Eigenvalue ($\lambda$) Eigenvector ($x$)
$-1$ $\begin{bmatrix} 1 \ -1 \end{bmatrix}$
$-2$ $\begin{bmatrix} 1 \ -2 \end{bmatrix}$

Step 11: Intuition

Each eigenvector defines a direction in which the matrix $A$ acts as simple scaling.
Instead of rotating or distorting the vector, $A$ just stretches or shrinks it by its eigenvalue.

That is why eigenvalues and eigenvectors are so fundamental. They reveal the intrinsic directions and scaling factors of a linear transformation.

Step 12: Verify in Python

import numpy as np

A = np.array([[0, 1],
              [-2, -3]])

values, vectors = np.linalg.eig(A)
print("Eigenvalues:", values)
print("Eigenvectors:\n", vectors)

Eigenvalues: [-1. -2.]
Eigenvectors:
 [[ 0.70710678  0.4472136 ]
 [-0.70710678 -0.89442719]]

Note on Verification

If you compare the Python output with our manually computed eigenvectors, they might look different at first glance.

However, they actually represent the same directions.
The difference is only in scaling.

Eigenvectors are not unique in magnitude.
If $x$ is an eigenvector, then any non-zero multiple $c x$ (for example $2x$ or $-x$) is also an eigenvector for the same eigenvalue.

NumPy’s np.linalg.eig automatically normalizes eigenvectors to have length one.
Let us verify this.

For $\lambda = -1$ we found

\[x = \begin{bmatrix} 1 \\ -1 \end{bmatrix}\]

Normalizing it:

\[\frac{1}{\sqrt{1^2 + (-1)^2}} \begin{bmatrix} 1 \\ -1 \end{bmatrix} = \begin{bmatrix} 0.7071 \\ -0.7071 \end{bmatrix}\]

which matches the first column of NumPy’s result.

For $\lambda = -2$ we found

\[x = \begin{bmatrix} 1 \\ -2 \end{bmatrix}\]

Normalizing it:

\[\frac{1}{\sqrt{1^2 + (-2)^2}} \begin{bmatrix} 1 \\ -2 \end{bmatrix} = \begin{bmatrix} 0.4472 \\ -0.8944 \end{bmatrix}\]

which matches the second column of NumPy’s result.

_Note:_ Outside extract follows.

Calculations on the reaction MoCl4* + H2 → MoHCl3* + HCl on methylated a-SiO$_{2}$ (SiOCH model, 2.8 Si-CH$_{3}$/nm², 1.4 OH/nm²) after the reaction O-H* + MoCl$_{5}$ → O-MoCl$_{4}$* + HCl (1.45 nm² cell, gas at 10 Pa) with transition-state theory on r2SCAN+rVV10 (remark: not checked against measurements; from a constrained structure, not a true saddle; one patch of a glass that a learned potential made; the reference surface relaxed to a lower form; the slab may have a lower form; with estimated vibrations) yield an Arrhenius activation energy of the reaction from the adsorbed state at 250 °C of 0.74 eV, a log10 of the pre-exponential factor for the reaction from the adsorbed state in s⁻¹ at 250 °C of 10.7, a decadic logarithm of the rate coefficient in s⁻¹ for reaction out of the adsorbed state at 250 °C of 3.6 and a log10 γ (γ = reaction probability per collision) at 250 °C of -8.9.

With transition-state theory on r2SCAN+rVV10, we obtain for the reaction N-H* + Hf(OtBu)4 → N-Hf(OtBu)3* + tBuOH (Hf(OtBu)4 = tetrakis(tert-butoxo)hafnium) at a full inhibitor layer of acetic acid (bound by AcOH + NH2* → C2H3O2* + NH3; 4.3 per nm²) on non-crystalline Si$_{3}$N$_{4}$ with 4.3 surface NH$_{2}$ and 4.3 surface NH per square nanometer (1.16 nm² cell, gas at 10 Pa) (remark: not checked against measurements; crowded by its periodic images; from a constrained structure, not a true saddle; its edge-sharing tetrahedra may be unusually reactive; one patch of a glass that a learned potential made; the slab has a lower form; with estimated vibrations) an Arrhenius activation energy of the reaction from the adsorbed state at 250 °C of 2.41 eV, a log10 of the pre-exponential factor for the reaction from the adsorbed state in s⁻¹ at 250 °C of 10.0 and a decadic logarithm of the rate coefficient in s⁻¹ for reaction out of the adsorbed state at 250 °C of -13.2.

So both computations are consistent.
NumPy simply returns unit-length eigenvectors, while we worked with the raw, unnormalized versions.

Conclusion

An eigenvector of a matrix is a direction that the matrix does not rotate, only stretches or compresses. The eigenvalue tells you how much stretching or compression occurs along that direction.

Understanding eigenvalues and eigenvectors is essential for working with dimensionality reduction, PCA, linear dynamical systems, and many areas of machine learning.